*WHAT IS BEING ASKED*. According to the message about malloc in Turbo C, what does the first call to free(cp) do?

*DOCUMENT PASSAGE*.
◆ ◆ ◆
Malloc in Turbo C

D'Arcy J.M. Cain darcy at druid.uucp
Thu Mar 1 02:53:43 AEST 1990


In article <26316 at qfagus.OZ> gordon at qfagus.OZ (Peter Gordon) writes:
>
>Please tell me I'm doing something stupid.
OK.  You're doing something stupid.  :-)

>#include	<stdio.h>
>#ifdef __TURBOC__
>#include	<alloc.h>
>#else
>#include	<malloc.h>
>#endif
>#include	<stdlib.h>
>main()
>{
>	char **head, **cp;
>	int	i;
>	head = (char **)malloc(200 * sizeof(char **));
>	for(cp = head, i = 0; i < 200; ++i, ++cp)
>	{
>		fprintf(stdout,"Freeing %d\n", i);
>		fflush(stdout);
>		free(cp);
>	}
>}
The first call to free(cp) frees up the entire memory allocated by malloc.
The functions malloc and free don't have any idea what the allocated space
is used for and don't know what size the items are.  The value returned by
malloc is a pointer and the argument to free is a previously returned
pointer.  For 199 times in the above code you are freeing pointers that
haven't been allocated.  in malloc(3C) this is stated to produce undefined
results so you got what was promised.

Also, even given what you were trying to do, didn't you mean 'cp++' in
the for loop statement, not '++cp'?
◆ ◆ ◆
*DATA FOR REVIEW*.
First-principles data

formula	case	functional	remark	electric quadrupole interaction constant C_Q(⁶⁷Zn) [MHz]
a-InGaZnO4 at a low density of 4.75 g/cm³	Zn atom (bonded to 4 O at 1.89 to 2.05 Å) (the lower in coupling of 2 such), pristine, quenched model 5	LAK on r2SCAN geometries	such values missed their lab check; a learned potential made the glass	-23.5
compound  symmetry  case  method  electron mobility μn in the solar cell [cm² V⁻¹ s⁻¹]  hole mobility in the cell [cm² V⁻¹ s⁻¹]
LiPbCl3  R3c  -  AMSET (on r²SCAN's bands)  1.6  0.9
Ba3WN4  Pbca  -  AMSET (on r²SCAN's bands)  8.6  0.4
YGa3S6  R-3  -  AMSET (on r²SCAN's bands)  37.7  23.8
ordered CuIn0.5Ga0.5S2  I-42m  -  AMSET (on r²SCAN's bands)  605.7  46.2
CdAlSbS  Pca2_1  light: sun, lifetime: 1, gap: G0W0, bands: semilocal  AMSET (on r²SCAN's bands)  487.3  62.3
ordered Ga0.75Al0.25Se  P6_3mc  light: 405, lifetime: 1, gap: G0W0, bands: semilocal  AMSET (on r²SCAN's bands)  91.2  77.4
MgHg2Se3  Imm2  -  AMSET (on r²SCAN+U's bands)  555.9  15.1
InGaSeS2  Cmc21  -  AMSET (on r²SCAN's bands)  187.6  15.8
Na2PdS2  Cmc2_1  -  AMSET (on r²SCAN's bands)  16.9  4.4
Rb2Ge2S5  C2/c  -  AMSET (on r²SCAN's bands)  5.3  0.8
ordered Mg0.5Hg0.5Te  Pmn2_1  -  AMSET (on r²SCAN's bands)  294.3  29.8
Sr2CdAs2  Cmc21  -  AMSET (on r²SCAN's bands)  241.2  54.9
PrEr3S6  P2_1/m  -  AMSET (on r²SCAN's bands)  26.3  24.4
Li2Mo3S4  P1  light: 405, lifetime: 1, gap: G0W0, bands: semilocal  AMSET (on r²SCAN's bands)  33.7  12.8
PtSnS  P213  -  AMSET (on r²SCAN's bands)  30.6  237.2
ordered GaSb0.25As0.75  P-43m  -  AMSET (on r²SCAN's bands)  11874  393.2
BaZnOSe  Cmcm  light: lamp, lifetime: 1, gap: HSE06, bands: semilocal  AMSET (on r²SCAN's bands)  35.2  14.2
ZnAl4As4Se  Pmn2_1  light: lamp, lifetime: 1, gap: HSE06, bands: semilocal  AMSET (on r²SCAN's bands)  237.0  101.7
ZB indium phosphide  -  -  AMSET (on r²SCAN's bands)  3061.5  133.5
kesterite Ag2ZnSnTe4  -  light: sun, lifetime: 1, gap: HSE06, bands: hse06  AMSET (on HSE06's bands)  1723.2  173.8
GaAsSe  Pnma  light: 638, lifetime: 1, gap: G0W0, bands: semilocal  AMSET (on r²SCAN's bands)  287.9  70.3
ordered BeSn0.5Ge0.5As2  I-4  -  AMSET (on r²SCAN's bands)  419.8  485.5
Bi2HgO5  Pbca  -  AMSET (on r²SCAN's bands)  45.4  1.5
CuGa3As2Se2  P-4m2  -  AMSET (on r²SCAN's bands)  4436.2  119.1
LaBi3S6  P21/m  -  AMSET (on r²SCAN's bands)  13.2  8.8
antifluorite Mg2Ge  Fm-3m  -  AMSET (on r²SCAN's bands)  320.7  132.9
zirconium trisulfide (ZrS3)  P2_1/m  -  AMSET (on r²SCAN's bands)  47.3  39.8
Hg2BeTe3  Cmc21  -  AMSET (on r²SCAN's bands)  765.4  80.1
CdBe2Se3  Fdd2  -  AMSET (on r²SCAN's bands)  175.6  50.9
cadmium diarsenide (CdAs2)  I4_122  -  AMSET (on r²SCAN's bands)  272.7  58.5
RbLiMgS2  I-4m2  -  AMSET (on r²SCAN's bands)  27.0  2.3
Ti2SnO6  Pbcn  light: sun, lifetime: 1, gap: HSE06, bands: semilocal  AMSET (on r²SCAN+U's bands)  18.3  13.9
◆ ◆ ◆
*ANSWER TO THIS PROBLEM*. It frees up the entire memory allocated by malloc.